Subject: Re: observances, etc.
From: Dennis Bathory-Kitsz (
Date: Fri Jul 23 1999 - 18:14:09 EDT

At 11:07 AM 7/23/99 -0700, Eric Lanzillotta wrote:

>You marvel at this, yet absolutely are offended by a jury having to
>subjective to make their selection.

I'm not at all offended by subjectivity; you got the wrong guy! I *am*
offended by absurd language-twisting that attempts to justify subjectivity
with philosophy. I gathered from the defense that they were bored and
rejecting familiar sounds (and venues) while retrospectively using a
grab-bag of judgments (commercialism, cultural relevance, avant-gardism and
populism among them) to decide what was good.

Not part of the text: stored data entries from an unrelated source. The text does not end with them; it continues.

Simulation summary

We ran PBEsol on a (10$\bar{1}$1)-oriented surface of ilmenite-type sodium manganese trichloride (film thickness 21.6 Å) and found that its CBM depth below vacuum is 3.44 eV.
We ran PBEsol on AgBr$_{5}$ClCs$_{2}$Cu [I4mm, no. 107] and found that its formation energy from the elements is -1.09 eV per atom.
When In$_{3}$S$_{6}$Sc [P2$_{1}$/m, no. 11] is calculated with PET-OMat-S (machine-learned potential), the formation energy from the elements is -0.81 eV per atom.
We ran r2SCAN on a neutral antimony monovacancy in IrLaSb [P31m, no. 157] (27 atoms per supercell) and found that its mean outward NN displacement Δr around the defect is 0.302 Å and its maximum change in position of a host atom is 0.358 Å.
When RuCu5 [Pm] is calculated with PBEsol+DMFT, the maximum PM-phase persistent d-shell moment is 0.200 Bohr magnetons, the max. instantaneous d moment is 1.516 Bohr magnetons and the quasiparticle mass enhancement is 1.151.
We ran HSE06 on neutral sulfur on the carbon site in C$_{2}$GaSTi$_{4}$ [P$\bar{6}$m2, no. 187] (32 atoms per supercell) and found that its density of electronic states g(E) within roughly 0.4 eV on either side of the Fermi level is 0.260 states/eV per atom.
We ran r2SCAN on Al$_{2}$MoN$_{2}$Zr$_{3}$ [P3m1, no. 156] and found that its formation energy from the elements is -0.95 eV per atom.
When a (10$\bar{1}$1)-oriented surface of In$_{2}$NTi$_{2}$ [R$\bar{3}$m, no. 166] (film thickness 10.8 Å) is calculated with vdW-DF2, the work function Φ is 3.91 eV.
When Ta substituting for Ti (site 2 of 2) in Ti8GaC4 [C2/m] (1 in 16) is calculated with PBEsol (remark: doubtful: it relaxed to a cell whose proportions differ from the given one's by over 8%), the substitution energy E$_{sub}$ is 0.17 eV.
We ran r2SCAN on a (100)-oriented surface of potassium trisulfide [Cmc2$_{1}$, no. 36] (film thickness 3.6 Å) and found that its E$_{surf}$ is 0.32 J m⁻².
When a (11$\bar{2}$0)-oriented surface of Ni$_{3}$Pt [R$\bar{3}$m, no. 166] (film thickness 6.5 Å) is calculated with r2SCAN, the magnetization M is 0.72 Bohr magnetons per atom.
We ran PBEsol on RbAlSbH [R3m] and found that its bulk modulus is 27 GPa.
We ran r2SCAN-L on a neutral platinum monovacancy (8-fold site) in LaNiPt$_{4}$ [P$\bar{3}$1m, no. 162] (vs. pure elements, 36 atoms/cell) (remark: doubtful: it includes the strain energy of another functional's geometry) and found that its defect formation enthalpy ΔH$_{f}$ is 1.91 eV.
When a (010)-oriented surface of Al$_{2}$Ru$_{3}$Ti [Cmmm, no. 65] (film thickness 6.3 Å) is calculated with PBEsol, the E$_{surf}$ is 2.45 J m⁻².
We ran PBEsol on a neutral H interstitial in Y2RuNiGa4 [Amm2] (32-atom cell) and found that its density of electronic states g(E) within roughly 0.4 eV on either side of the Fermi level is 0.574 states/eV per atom.
We ran r2SCAN on a neutral Fe-on-Mo antisite in CsFeMo2O8 [P-3] (36-atom cell) (remark: not the ground state) and found that its calculated maximum bandgap in the neighbourhood of the Fermi energy is 1.256 eV and its calculated energy of the lowest unoccupied state relative to the highest occupied state is 1.256 eV.
When the (100) surface of PdNi4 [I4/mmm] (8.9 Å film) is calculated with PBEsol, the E$_{surf}$ is 2.41 J m⁻².
When a (110)-oriented surface of NbPdTi$_{2}$ [P4/mmm, no. 123] (film thickness 6.7 Å) is calculated with r2SCAN+SOC, the work function Φ is 4.14 eV.
When MgZn2CoF8 [P-1] is calculated with PBEsol, the largest on-site spin moment is 2.555 Bohr magnetons and the excess enthalpy over a mechanical mixture of C2/m Mg$_{3}$CoF$_{8}$ and C2/m Zn$_{3}$CoF$_{8}$ is 1.375 meV per atom.
When Co$_{4}$Hf$_{3}$Zn$_{2}$Zr [C2, no. 5] is calculated with PET-OMat-S (machine-learned potential), the average volume per atom is 15.6 Å³ per atom.
When a neutral indium monovacancy (site 1 of 5) in AgIn$_{12}$Mg$_{3}$ [P4/mmm, no. 123] (vs. pure elements, 32 atoms/cell) is calculated with r2SCAN, the defect formation enthalpy ΔH$_{f}$ is 0.39 eV.
We ran HSE06 on a (100)-oriented surface of In$_{4}$SbTe$_{3}$ [I4/mmm, no. 139] (film thickness 12.3 Å) and found that its density of electronic states g(E) within roughly 0.2 eV on either side of the Fermi level is 0.303 states/eV per atom.
We ran r2SCAN on AuCoIn$_{6}$NiPd [Pm, no. 6] and found that its average volume per atom is 19.3 Å³ per atom.
We ran r2SCAN on a neutral gallium monovacancy (next to 2 As, 1 P and 1 Sb) in AsGa$_{4}$P$_{2}$Sb [Pm, no. 6] (vs. pure elements, 32 atoms/cell) (remark: doubtful) and found that its defect formation enthalpy ΔH$_{f}$ is 2.51 eV.
When Zr6CN4O [C2] is calculated with HISS, the average volume per atom is 12.0 Å³ per atom.
When a neutral nitrogen interstitial defect in BaO$_{8}$Ta$_{5}$ [P4/m, no. 83] (28 atoms per supercell) is calculated with r2SCAN, the maximum change in position of a host atom is 0.125 Å.
When a (110)-oriented surface of Au$_{4}$Ca$_{5}$In [P4/mmm, no. 123] (film thickness 10.1 Å) is calculated with PBEsol, the density of electronic states g(E) within roughly 0.2 eV on either side of the Fermi level is 0.647 states/eV per atom.
We ran HSE06 on the (100) surface of PoGa2Se4 [I4/m] (7.5 Å film) and found that its ionization energy is 6.19 eV.
We ran LDA on CoIr$_{3}$Mg$_{4}$Sn$_{4}$ [I$\bar{4}$2m, no. 121] (remark: doubtful: it includes the strain energy of another functional's geometry) and found that its excess enthalpy over a mechanical mixture of P4/nmm MgCoSn and P4/nmm MgIrSn is 5.055 meV per atom.
When NiSn [P6$_{3}$/mmc, no. 194] is calculated with r2SCAN+rVV10, the average volume per atom is 16.8 Å³ per atom. Experimentally, it has a volume of 18.18 Å³/atom (diffraction).
We ran r2SCAN on Al$_{3}$HfNi$_{4}$ [R$\bar{3}$m, no. 166] and found that its density of electronic states g(E) within roughly 0.4 eV on either side of the Fermi level is 0.501 states/eV per atom.
We ran PBEsol on a neutral phosphorus monovacancy (next to 1 P and 4 Re) in P$_{4}$Re$_{3}$ [P$\bar{1}$, no. 2] (35 atoms per supercell) and found that its density of electronic states g(E) within roughly 0.4 eV on either side of the Fermi level is 0.433 states/eV per atom.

Heck, Eric, you have it right on the mark as far as our show goes. We have
likes and dislikes (and fortunately David and I have very different points
of view), and over the years we've developed a sense of trust in them.
That's all. We've built an audience and work with flexible methods to keep
'em listening. We make no pretense of philosophical moment like Eshun did
-- which is ironic because his jury was giving out coin, but our show puts
together themes.

>Do you honestly expect that if you got 700 pieces in the course of
>a couple weeks, you wouldn't just pick the names you were familar with, or
>ones you had heard something about and wanted to look into, the ones you
>thought might stand out from the rest of the pile?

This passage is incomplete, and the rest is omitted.